What a Stable, Solid Internal World Looks Like:

A happy, optimistic infant has established a basic trust in the availability of mom and caregivers to be there relatively quickly, and absolutely consistently, when the infant is in distress. He has internalized a sense that he is loved and lovable. His own destructive urges are never mobilized for extended periods of frustration and distress, which is a key point. The result is the establishment of a very stable, good, loving version of a paired internal relationship between a good baby part of self and a good loving version of mother (i.e. Klein’s part-object “good breast”).

As reality testing increases during the first year of life this good internal relationship will take on more characteristics of good qualities and will enhance a core feeling of being a happy, good person. While bad versions of a relationship have also been created in the unconscious inner world, they are not so overpowering and influential that they meaningfully undermine the good relationships.

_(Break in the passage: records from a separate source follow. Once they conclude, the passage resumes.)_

Simulation summary

1. Cs<sub>4</sub>TlBr<sub>5</sub> (I4), biaxially strained by +1% in the (001) plane: DFT-r2SCAN lattice constant a 11.45 Å, unit cell dimension c 7.233 Å, D<sub>calc</sub> 3.974 g/cm³, average nearest-neighbor distance ⟨d<sub>NN</sub>⟩ 3.460 Å, minimum first-shell coordination distance d<sub>min</sub> of Cs 3.615 Å, largest Cs–ligand distance in the first coordination shell 3.769 Å
2. Nb<sub>8</sub>Cu<sub>2</sub>AlIn (P422): DFT-PBEsol computed E<sub>g</sub> 0.0 eV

Calculated properties

compound; system; functional; result
[Cu(C₆H₅O)(H₂O)₅]+ (solvent: water); "octahedral, doublet, ligand bound by 1 phenolic O; ligand, in any protonation state: phenolate"; B3LYP-D4/C-PCM with 12 explicit outer waters; "mean bond length from Cu to the ligand's phenolic O 1.979 Å; average copper–water bond length 2.212 angstrom; H-bond count with outer waters (solute as donor) 10; number of hydrogen bonds donated to the solute by outer-shell water molecules 5"
aqueous [Cu(C₆H₄O₂)(OH)(H₂O)]⁻ ion; "square planar, doublet, ligand bound by 2 phenolic O; ligand, in any protonation state: catecholate"; B3LYP-D4/C-PCM with 12 explicit outer waters; "mean bond length from Cu to the ligand's phenolic O 1.956 Å; d_avg(Cu–OH) 1.927 angstrom; average copper–water bond length 2.021 angstrom; H-bond count with outer waters (solute as donor) 3; number of hydrogen bonds donated to the solute by outer-shell water molecules 6"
Simulation summary

LDA on r2SCAN+rVV10 geometries run on a free-standing (001) film of 6 cation layers cut from polar orthorhombic (Pca21) ZrO2, polar axis c, with 3 H2O taken up on each face per 27 Å² cell, faces named by its polarization as cut (remark: not checked against measurements; the film left that phase as it relaxed, and what it became depends on the search; some molecules are loosely bound and turn easily; sensitive to the arrangement of H) finished: E_vac(P+ face) − E_vac(P− face) = 0.85 eV
HSE06 on r2SCAN+rVV10 geometries run on unsupported (011) nanosheet comprising 8 cationic layers of orthorhombic Pca21-HfO₂, spontaneous polarization along c, positive termination gains 2 F⁻ and negative termination has 2 O swapped for F, both per 37 Å² (remark: not checked against measurements; it may have no barrier to the lower form; only metastable) finished: E_vac(P+ face) − E_vac(P− face) = 0.40 eV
YLuTa2O8 in I-4, tetragonal | DFT-PBEsol | hole mass (harmonic mean over directions): 1.886 m_e
Zr5Ta in P-62m, hexagonal | LAK | density of states within about 0.2 eV of the Fermi level: 1.133 states/eV per atom
C12H8O2S in C2/c, monoclinic, pressurized to 0.5 GPa | HSE06+D3 | theoretical band gap: 3.75 eV
C10H2F4O2S in P-1, triclinic, pressurized to 4 GPa | evGW@r2SCAN | theoretical smallest direct gap: 6.036 eV
Ag2AlBO4 in I-4, tetragonal | HSE06+BSE | binding energy of the lowest direct exciton: 0.426 eV
ordered SnTaSe3.5Te0.5 in Pm, monoclinic | r2SCAN+D3(BJ) | energy of formation: -0.56 eV/atom
HfTi2Cr2N5 in R-3m, rhombohedral | MACE-MPA-0 (machine-learned potential) (remark: not the ground state) | volume: 9.5 Å³/atom
CsLaS2 in P63/mmc, hexagonal | DFT-HSE06 | volume: 32.7 Å³/atom
zinc silicate-V | DFT-HSE06 | theoretical smallest direct gap: 4.324 eV; vs measured: Zn2SiO4 (willemite, R-3): band gap 5.4 eV
KH3NBr in P21, monoclinic | DFT-PBEsol | volume: 20.2 Å³/atom
NaFeP in P4/nmm, tetragonal | DFT-r2SCAN | energy of formation: -0.40 eV/atom
Ga2PAs in P4/mmm | DFT-PBEsol | energy of formation: -0.04 eV/atom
Task: estimate the r2SCAN+rVV10 result for a Pca2_1 HfO2 (100) slab in vacuum (8 cation layers) (polar axis [001], H2O-covered surfaces (2 H2O/25 Å² each)) (remark: not checked against measurements; sensitive to the arrangement of H).
Answer: absolute value of the vacuum-level discontinuity across the film 0.01 eV and ionization energy shift with respect to the bare film (referenced to the bulk band edge, average of both faces) -1.79 eV

Task: estimate the HSE06 on r2SCAN+rVV10 geometries result for a free-standing (001) film of 6 cation layers cut from tetragonal (P42/nmc) ZrO2 (indexed on a 3.6 × 3.6 × 5.2 Å cell, with 1 × (O replaced by NH) on each face per 26 Å² cell) (remark: not checked against measurements; sensitive to the arrangement of H).
Answer: absolute value of the vacuum-level discontinuity across the film 0.00 eV and ionization energy shift with respect to the bare film (referenced to the bulk band edge, average of both faces) -0.99 eV

Task: estimate the LDA on r2SCAN+rVV10 geometries result for a free-standing (110) film of 6 cation layers cut from tetragonal (P42/nmc) Hf0.5Zr0.5O2 (indexed on a 3.6 × 3.6 × 5.2 Å cell, Hf and Zr in alternate planes, with 2 HCl taken up on each face per 26 Å² cell) (remark: not checked against measurements; it may have no barrier to the lower form; sensitive to the arrangement of H; only metastable).
Answer: absolute value of the vacuum-level discontinuity across the film 0.01 eV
Calculated properties

With DFT (PBEsol), we obtain for Cd2Hg8SeS3Te6 (Pm) an enthalpy of mixing ΔH_mix from the R3m end members CdHg4Se2Te3 and CdHg4S2Te3 of -0.192 meV/atom.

{"formula": "α-cristobalite SiO2(101) with 2.4 OSiMe3 and 2.4 OH per nm²", "case": "C atom (in a molecule with no bond to the surface; bonded to O and 2 C; one of 2 alike) of intact adsorbed acetylacetone (enol), coverage 0.61 per nm²", "xc": "HSE06 ΔSCF on r2SCAN+rVV10 geometries", "remark": "its lab check passed, but had no case like this; one of several forms of this termination; at best metastable, as a reacted form is lower", "C 1s XPS peak position on a binding-energy scale zeroed at the adsorbate-free surface's vacuum level and calibrated with one measured line [eV]": 292.62}
{"formula": "Ru(0001), with a quarter layer of O in hcp hollows (2×2)", "case": "C atom (bonded to 3 H, and to 3 Ru of the surface) of intact adsorbed CH3, coverage 0.99 per nm²", "xc": "r2SCAN ΔSCF on r2SCAN+rVV10 geometries", "C 1s binding energy (referenced to the Fermi level, calibrated to one measured line) [eV]": 283.85}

Simulation summary

r2SCAN predicts that Fe3Ta2La (#123) has a logarithmic volume derivative of the magnetic moment of 3.02 and a bulk modulus of elasticity of 114 GPa.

At the DFT (r2SCAN) level, ScZr5O6 (P-6, No. 174) shows an average volume per atom of 12.7 Å3/atom.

Later in life, when something really distressing or stressful occurs, it will be this core of goodness that allows for survival without resorting to more massive, problematic defensive maneuvers. It is precisely this point that is at the root of why some adolescent soldiers break down or never recover from the horrific experience of war time, and others manage to cope with the horrible stresses and come out on the other side and to continue to function well in society, even though scarred.

Summary:

In infancy, it is essential that the balance of good versus bad experiences be significantly tipped toward the good so that the developing psyche can install a core of positive, stable, loving feelings between a good baby self and a good loving mom. The regulation of mental pain by the mother allows the infant to trust in the safety of expecting a good mother to always be available without being tasked to cope more violently with excessively intense mental pain.

This allows for the creation of permanent, paired, good relationships that will be the bulwark of emotional stability and optimism throughout the infant’s life span. The failure to create a core of good paired relationships will force the infant to cope with life more through the reliance on omnipotent, magical maneuvers and present a greater set of problems as life progresses.